**What is expected**
According to the page on the Seven and the Eighth Circle Theorem, where can the proof of the lemma be found?

**Page excerpt**
========================================================================

Seven and the Eighth Circle Theorem

Problem

Three green circles touch each other externally, and a larger circle $\omega$ internally. Three additional (red) circles each touch externally two of the green neighbors and internally $\omega.$ Points $A_1,$ $A_2,$ $A_3,$ $A_4,$ $A_5,$ $A_6$ are the points of tangency as shown:

Seven and the Eighth Circle Theorem - problem

Prove that $A_1,$ $A_2,$ $A_3,$ $A_4,$ $A_5,$ $A_6$ are concyclic.

The proof below is based on the following

Lemma

Assume that inversion in circle $c$ maps circle $c_1$ onto circle $c_2.$ Then, for any point $X\in c,$ any inversion with center $X$ maps $c_1$ and $c_2$ into equal circles.

Seven and the Eighth Circle Theorem - lemma

The proof can be found on a separate page.

Proof of the statement

Denote the green circle $G_1,$ $G_2,$ $G_3,$ say $G_{1}=(A_{6}A_{1}),$ $G_{2}=(A_{2}A_{3}),$ $G_{3}=(A_{4}A_{5}).$ Circles $G_1,$ $G_2,$ are either equal or not. If they are not, find an inversion that maps one on top of the other (this would be an inversion in a circle centered at their center of similitude and passing through their point of tangency) and, following the lemma, another one that maps them into equal circles. The whole configuration will be inverted into an essentially same configuration but with two green circles $G_1,$ $G_2$ equal.

========================================================================

**Entries provided**
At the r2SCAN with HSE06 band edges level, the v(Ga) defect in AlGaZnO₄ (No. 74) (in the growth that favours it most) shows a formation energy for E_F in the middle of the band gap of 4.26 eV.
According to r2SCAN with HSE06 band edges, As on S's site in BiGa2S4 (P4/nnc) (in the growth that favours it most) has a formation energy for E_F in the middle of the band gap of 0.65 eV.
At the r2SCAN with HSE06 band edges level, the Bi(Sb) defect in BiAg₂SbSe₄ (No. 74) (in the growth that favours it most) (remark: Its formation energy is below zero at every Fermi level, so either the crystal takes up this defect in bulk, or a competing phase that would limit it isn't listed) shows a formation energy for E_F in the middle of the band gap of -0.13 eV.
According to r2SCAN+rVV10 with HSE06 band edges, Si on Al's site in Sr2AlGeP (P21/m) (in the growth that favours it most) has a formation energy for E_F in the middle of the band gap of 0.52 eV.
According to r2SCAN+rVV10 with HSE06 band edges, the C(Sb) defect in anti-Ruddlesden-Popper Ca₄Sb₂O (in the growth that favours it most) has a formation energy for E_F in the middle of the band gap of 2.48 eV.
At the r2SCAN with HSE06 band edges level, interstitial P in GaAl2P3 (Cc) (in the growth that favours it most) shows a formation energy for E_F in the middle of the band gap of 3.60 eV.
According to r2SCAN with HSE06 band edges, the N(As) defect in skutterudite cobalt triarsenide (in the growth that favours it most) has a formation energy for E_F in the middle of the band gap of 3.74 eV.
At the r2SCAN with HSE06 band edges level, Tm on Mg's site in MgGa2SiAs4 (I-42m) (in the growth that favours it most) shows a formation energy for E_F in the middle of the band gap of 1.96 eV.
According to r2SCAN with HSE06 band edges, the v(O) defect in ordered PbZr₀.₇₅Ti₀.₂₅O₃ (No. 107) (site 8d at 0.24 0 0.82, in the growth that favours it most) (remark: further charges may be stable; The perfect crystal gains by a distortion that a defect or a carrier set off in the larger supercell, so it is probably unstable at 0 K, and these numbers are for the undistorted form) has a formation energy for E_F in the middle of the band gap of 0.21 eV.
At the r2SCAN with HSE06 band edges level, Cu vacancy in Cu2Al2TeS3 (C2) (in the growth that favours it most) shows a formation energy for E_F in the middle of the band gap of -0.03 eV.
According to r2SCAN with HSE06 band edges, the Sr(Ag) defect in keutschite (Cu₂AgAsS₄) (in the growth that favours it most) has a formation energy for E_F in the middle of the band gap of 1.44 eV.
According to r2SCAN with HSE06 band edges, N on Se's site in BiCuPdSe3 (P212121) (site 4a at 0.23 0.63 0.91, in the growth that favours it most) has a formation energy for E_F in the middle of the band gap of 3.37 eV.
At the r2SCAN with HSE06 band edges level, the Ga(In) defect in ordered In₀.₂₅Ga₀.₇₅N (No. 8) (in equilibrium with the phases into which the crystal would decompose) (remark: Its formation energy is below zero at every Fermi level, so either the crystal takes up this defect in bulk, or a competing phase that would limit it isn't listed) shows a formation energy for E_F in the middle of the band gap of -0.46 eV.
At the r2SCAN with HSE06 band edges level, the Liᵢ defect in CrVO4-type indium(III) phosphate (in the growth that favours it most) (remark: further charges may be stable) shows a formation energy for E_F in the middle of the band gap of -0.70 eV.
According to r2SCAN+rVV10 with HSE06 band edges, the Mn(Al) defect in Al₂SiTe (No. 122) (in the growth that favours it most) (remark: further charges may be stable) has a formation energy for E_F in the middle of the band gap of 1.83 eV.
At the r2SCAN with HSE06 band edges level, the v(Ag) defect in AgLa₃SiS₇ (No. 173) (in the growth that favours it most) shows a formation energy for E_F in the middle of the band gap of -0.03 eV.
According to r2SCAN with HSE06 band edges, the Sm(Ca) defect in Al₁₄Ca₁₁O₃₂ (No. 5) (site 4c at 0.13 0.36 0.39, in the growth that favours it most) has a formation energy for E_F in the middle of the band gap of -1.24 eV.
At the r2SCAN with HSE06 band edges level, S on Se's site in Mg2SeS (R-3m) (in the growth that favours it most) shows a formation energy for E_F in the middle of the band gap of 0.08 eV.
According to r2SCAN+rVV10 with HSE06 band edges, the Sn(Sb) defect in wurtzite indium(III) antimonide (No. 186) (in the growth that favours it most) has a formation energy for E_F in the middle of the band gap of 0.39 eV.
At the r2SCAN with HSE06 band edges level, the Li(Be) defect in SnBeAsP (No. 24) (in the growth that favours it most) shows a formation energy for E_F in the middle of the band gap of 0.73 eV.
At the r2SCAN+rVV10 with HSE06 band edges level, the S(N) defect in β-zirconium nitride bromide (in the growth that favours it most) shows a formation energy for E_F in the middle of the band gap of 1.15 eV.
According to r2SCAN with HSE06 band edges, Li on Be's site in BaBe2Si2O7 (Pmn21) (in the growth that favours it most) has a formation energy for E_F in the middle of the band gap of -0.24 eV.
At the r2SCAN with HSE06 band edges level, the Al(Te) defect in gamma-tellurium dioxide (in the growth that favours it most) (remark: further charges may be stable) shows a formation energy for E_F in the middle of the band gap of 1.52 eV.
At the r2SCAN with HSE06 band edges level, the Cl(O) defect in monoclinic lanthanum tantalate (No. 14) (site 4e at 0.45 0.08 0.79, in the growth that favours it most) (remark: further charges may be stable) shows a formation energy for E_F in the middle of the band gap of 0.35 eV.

========================================================================

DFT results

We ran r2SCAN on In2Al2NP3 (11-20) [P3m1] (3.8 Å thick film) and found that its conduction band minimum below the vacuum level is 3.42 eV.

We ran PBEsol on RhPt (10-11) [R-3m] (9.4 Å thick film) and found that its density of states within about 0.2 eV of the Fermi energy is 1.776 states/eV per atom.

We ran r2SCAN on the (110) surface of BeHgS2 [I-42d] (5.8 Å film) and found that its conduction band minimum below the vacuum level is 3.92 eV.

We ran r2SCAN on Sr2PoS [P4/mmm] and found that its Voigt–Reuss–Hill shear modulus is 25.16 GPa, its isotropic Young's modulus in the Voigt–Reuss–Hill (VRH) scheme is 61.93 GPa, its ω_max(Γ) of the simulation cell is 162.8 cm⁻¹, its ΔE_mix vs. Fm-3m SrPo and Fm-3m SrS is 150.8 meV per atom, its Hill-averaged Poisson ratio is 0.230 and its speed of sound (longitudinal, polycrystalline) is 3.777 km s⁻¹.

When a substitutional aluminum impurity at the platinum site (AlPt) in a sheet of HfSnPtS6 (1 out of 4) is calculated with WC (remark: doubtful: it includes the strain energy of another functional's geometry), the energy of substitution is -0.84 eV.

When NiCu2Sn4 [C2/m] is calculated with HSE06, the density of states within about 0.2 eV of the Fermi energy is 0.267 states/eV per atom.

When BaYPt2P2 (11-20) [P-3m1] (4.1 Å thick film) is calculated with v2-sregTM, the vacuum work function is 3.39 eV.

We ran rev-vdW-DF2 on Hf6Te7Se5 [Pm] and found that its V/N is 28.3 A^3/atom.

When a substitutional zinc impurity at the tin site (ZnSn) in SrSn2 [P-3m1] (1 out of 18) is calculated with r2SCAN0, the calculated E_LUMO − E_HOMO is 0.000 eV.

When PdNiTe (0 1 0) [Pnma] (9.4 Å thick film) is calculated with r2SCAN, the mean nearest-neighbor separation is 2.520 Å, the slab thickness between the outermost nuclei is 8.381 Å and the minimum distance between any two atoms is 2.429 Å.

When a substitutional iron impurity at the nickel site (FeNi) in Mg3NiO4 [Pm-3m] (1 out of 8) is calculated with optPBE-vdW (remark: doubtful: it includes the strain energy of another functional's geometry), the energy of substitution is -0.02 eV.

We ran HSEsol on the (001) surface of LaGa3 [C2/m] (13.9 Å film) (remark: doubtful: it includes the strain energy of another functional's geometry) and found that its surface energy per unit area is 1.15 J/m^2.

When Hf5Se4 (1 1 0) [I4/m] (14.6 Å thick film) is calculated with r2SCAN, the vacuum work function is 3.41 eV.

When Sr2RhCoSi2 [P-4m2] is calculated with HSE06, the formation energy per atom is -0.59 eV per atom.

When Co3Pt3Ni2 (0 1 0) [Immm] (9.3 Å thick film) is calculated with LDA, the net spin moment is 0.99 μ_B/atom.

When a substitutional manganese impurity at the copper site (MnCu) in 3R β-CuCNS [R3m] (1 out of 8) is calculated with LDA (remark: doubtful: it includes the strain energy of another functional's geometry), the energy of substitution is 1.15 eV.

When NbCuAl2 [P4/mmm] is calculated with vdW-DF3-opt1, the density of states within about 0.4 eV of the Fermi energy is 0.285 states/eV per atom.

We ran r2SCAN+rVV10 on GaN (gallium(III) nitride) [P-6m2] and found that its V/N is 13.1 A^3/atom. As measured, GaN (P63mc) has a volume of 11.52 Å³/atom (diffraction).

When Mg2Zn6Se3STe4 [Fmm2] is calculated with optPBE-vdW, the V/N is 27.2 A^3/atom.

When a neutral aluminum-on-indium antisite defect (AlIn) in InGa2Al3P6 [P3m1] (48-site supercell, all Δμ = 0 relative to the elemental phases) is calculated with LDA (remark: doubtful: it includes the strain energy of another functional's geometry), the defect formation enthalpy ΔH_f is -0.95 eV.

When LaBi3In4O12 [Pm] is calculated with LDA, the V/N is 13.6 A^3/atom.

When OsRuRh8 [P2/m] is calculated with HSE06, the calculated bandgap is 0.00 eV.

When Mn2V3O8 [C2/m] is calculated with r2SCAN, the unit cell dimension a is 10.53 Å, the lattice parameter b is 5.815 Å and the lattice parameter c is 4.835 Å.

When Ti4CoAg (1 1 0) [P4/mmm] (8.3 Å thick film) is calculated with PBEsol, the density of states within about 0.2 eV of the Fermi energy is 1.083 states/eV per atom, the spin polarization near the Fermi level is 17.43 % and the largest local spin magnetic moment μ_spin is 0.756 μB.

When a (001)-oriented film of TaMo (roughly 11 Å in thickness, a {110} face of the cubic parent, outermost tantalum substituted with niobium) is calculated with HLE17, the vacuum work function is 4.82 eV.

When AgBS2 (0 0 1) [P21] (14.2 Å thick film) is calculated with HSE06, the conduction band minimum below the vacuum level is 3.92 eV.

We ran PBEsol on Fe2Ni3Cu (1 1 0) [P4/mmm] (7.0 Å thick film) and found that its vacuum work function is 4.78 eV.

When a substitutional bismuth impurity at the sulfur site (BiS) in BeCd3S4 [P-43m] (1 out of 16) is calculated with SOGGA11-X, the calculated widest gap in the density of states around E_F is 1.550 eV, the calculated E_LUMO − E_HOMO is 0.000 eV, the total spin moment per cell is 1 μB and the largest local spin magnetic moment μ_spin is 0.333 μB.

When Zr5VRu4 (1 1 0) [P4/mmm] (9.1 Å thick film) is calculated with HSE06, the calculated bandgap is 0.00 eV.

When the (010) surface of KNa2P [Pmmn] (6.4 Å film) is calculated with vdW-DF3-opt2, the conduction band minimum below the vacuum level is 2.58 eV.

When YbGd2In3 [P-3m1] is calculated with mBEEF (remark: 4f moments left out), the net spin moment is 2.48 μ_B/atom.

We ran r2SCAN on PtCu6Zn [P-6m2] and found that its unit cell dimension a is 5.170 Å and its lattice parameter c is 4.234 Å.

========================================================================

**Solution to this exercise**
On a separate page.